This Guy In Thailand Making Ice Cream From Scratch Is Absolutely Amazing, Plus The 5 Best And Worst Ice Cream Toppings Of All Time
When I first saw this video of Thailand's "ice cream master", I couldn't enjoy it. Not because what he does isn't incredibly neat and impressive, and not because I don't like ice cream (don't be insane). I'm having trouble enjoying this admittedly food pornographic video because whoever ordered the ice cream being prepared dared to put M&Ms in it like a barbarian. I was seriously so distracted by this egregious error that I was physically uncomfortable as I imagined unwittingly crunching down on one of those inevitably rock-hard suckers.
Don't get me wrong: I'm a girl who loves candy in her ice cream. Candy is delicious. It's just that... I mean, M&Ms? Hard candy shell plus cold ice cream? That's just a chipped tooth waiting to happen, people. If I can impart only one lesson to the masses, let be this: Eat junk food with your head, not your heart. You might think you want M&Ms in your ice cream, but do you know what you want even more than that? All of your teeth, fully intact. Trust me. What made this so very tragic was that it's not like the ordering party was completely ignorant when it comes to mix-ins/toppings; They also ordered Oreo, which is one of the absolute best things to add to ice cream.
Being that, apparently, some of you are still out there ordering ill-advised ice cream toppings, I realize that I cannot just sit idly by—I need to take action. I need to let everyone how to properly top a sundae. So here it is. Read, learn, and never make a stupid mistake like this one ever again. Here are the top 5 ice cream mix-ins of all time:
A topping so good that it earned its own amazing flavor (cookies and cream). The perfect combination of flavor, texture, and crunch, Oreos make chocolate and vanilla based ice creams better. I mean, really, what is Oreos and ice cream but milk and cookies for gluttons? It's just never a bad move.

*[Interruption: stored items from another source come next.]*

{"compound": "gaseous AlCl(OMe)", "system": "name: chloro(methoxo)aluminium", "method": "ωB97M-V//ωB97X-D3(BJ)", "Al 3s share of the orbital emptied by vertical ionization [%]": 49, "Al 3p share of the orbital emptied by vertical ionization [%]": 24, "Cl 3p share of the orbital emptied by vertical ionization [%]": 14, "share of the orbital emptied by vertical ionization that lies outside the free atoms' occupied shells [%]": 6, "root-mean-square radius of the orbital emptied by vertical ionization [Å]": 1.7}
{"compound": "gaseous AlMe(PH3)", "system": "name: methyl(phosphine)aluminium", "method": "ωB97M-V//ωB97X-D3(BJ)", "Al 3s share of the orbital emptied by vertical ionization [%]": 43, "Al 3p share of the orbital emptied by vertical ionization [%]": 25, "C 2p share of the orbital emptied by vertical ionization [%]": 20, "share of the orbital emptied by vertical ionization that lies outside the free atoms' occupied shells [%]": 4, "root-mean-square radius of the orbital emptied by vertical ionization [Å]": 1.9}
{"compound": "gaseous AlMe(OSiH3)", "system": "name: methyl(siloxo)aluminium", "method": "ωB97M-V//ωB97X-D3(BJ)", "Al 3s share of the orbital emptied by vertical ionization [%]": 37, "Al 3p share of the orbital emptied by vertical ionization [%]": 30, "C 2p share of the orbital emptied by vertical ionization [%]": 13, "O 2p share of the orbital emptied by vertical ionization [%]": 6, "share of the orbital emptied by vertical ionization that lies outside the free atoms' occupied shells [%]": 6, "root-mean-square radius of the orbital emptied by vertical ionization [Å]": 1.8}
{"compound": "gaseous AlCl(SMe)", "system": "name: chloro(methanethiolato)aluminium", "method": "ωB97M-V//ωB97X-D3(BJ)", "Al 3s share of the orbital emptied by vertical ionization [%]": 38, "Al 3p share of the orbital emptied by vertical ionization [%]": 28, "S 3p share of the orbital emptied by vertical ionization [%]": 14, "Cl 3p share of the orbital emptied by vertical ionization [%]": 10, "share of the orbital emptied by vertical ionization that lies outside the free atoms' occupied shells [%]": 6, "root-mean-square radius of the orbital emptied by vertical ionization [Å]": 1.9}
{"compound": "gaseous Al(hfac)", "system": "name: (hexafluoroacetylacetonato)aluminium", "method": "ωB97M-V//ωB97X-D3(BJ)", "Al 3s share of the orbital emptied by vertical ionization [%]": 70, "Al 3p share of the orbital emptied by vertical ionization [%]": 16, "O 2p share of the orbital emptied by vertical ionization [%]": 6, "root-mean-square radius of the orbital emptied by vertical ionization [Å]": 1.6}
{"compound": "gaseous Al(Me-amd)", "system": "name: (N,N'-dimethylacetamidinato)aluminium", "method": "ωB97M-V//ωB97X-D3(BJ)", "Al 3s share of the orbital emptied by vertical ionization [%]": 51, "Al 3p share of the orbital emptied by vertical ionization [%]": 24, "N 2p share of the orbital emptied by vertical ionization [%]": 14, "root-mean-square radius of the orbital emptied by vertical ionization [Å]": 1.9}
{"compound": "gaseous Al(OEt)", "system": "name: ethoxoaluminium", "method": "ωB97M-V//ωB97X-D3(BJ)", "Al 3s share of the orbital emptied by vertical ionization [%]": 75, "Al 3p share of the orbital emptied by vertical ionization [%]": 13, "root-mean-square radius of the orbital emptied by vertical ionization [Å]": 1.6}
{"compound": "gaseous Al(NH2)", "system": "name: amidoaluminium", "method": "ωB97M-V//ωB97X-D3(BJ)", "Al 3s share of the orbital emptied by vertical ionization [%]": 65, "Al 3p share of the orbital emptied by vertical ionization [%]": 15, "N 2p share of the orbital emptied by vertical ionization [%]": 9, "N 2s share of the orbital emptied by vertical ionization [%]": 4, "root-mean-square radius of the orbital emptied by vertical ionization [Å]": 1.6}
{"compound": "gaseous AlBr", "system": "name: aluminium monobromide", "method": "ωB97M-V//ωB97X-D3(BJ)", "Al 3s share of the orbital emptied by vertical ionization [%]": 54, "Br 4p share of the orbital emptied by vertical ionization [%]": 30, "Al 3p share of the orbital emptied by vertical ionization [%]": 13, "root-mean-square radius of the orbital emptied by vertical ionization [Å]": 1.9}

When I was thinking of this list, I first dismissed this one because I thought, "Who would pick nuts as the best topping outside of time travelers from 1914 who don't have more delicious candy options?" But the more I thought about it, the more I realized that between the added texture and the sweet, salty, rich flavor, nuts (chopped walnuts in particular) are the way to go. Some things are classics for a reason, I guess.
Okay, so based on the fact that I dismissed M&Ms in part because of their propensity to chip teeth, one might be inclined to deem me a hypocrite for siding with Heath bars. They are, by nature, quite hard and crunchy. But here's the thing: if you like Heath bars, you've already signed up for candy sticking to your teeth for the next several weeks. The presence of ice cream isn't going to make them any harder to eat. Also they are goddamn delicious.
And by this, I mean any kind of marshmallow: Mini marshmallows, marshmallow Fluff, marshmallow sauce. Marshmallows bring a completely one-of-a-kind panache to ice cream; nothing else will quite get that great combination of chewy, soft, and sweet. The best part? It doesn't really interfere with the flavor of the ice cream. It only enhances it. Marshmallows are the really supportive, sweater-vest wearing boyfriend of the toppings world.
Hot fudge is not always the right choice for ice cream. Sometimes, you've already got a couple kinds of chocolate on there and hot fudge is overkill. Or sometimes you just don't want that much chocolate at all and, let's face it, whatever flavor you had? Once you put hot fudge on there that ice cream is now chocolate. But when it's right?
And here, for the sake of balance, are the worst ice cream toppings you can possibly pick:
We have already discussed. At the end of the day, you may as well be eating pebbles in your ice cream.
What is your point, sprinkles? You don't taste like anything, you really don't add any texture, and you have the audacity to come in "chocolate" or "rainbow" as though you actually taste anything like either. You're a joke, sprinkles. People only put you on ice cream because they feel like they have to.
Why, why would you put chocolate syrup on ice cream when hot fudge exists? Chocolate sauce just drowns out the flavor of everything else in your bowl. And it's not even a particularly good flavor: it's always a thin sort of watery chocolate. If marshmallow is the sweater vest boyfriend of the toppings world, chocolate sauce is the OKCupid date with the guy who wears a fedora in his profile picture.
Ew. First of all, there is no flavor that could possibly go with gummy bear. Second, those suckers are hard enough to chew when they're not stuck in a frozen treat. They're just like these uncomplementary fruity boogers hanging out in your ice cream. Ain't nobody got time for that once they're above the age of 7.
Girl, please. I like kale and quinoa and vegan cookies, and granola, too. But this is ice cream time. Don't try to make this something that it's not. Don't desecrate ice cream time.
So there you have it: the definitive* and completely objective** list. Move forward in all future ice cream eating endeavors with this knowledge close to your heart.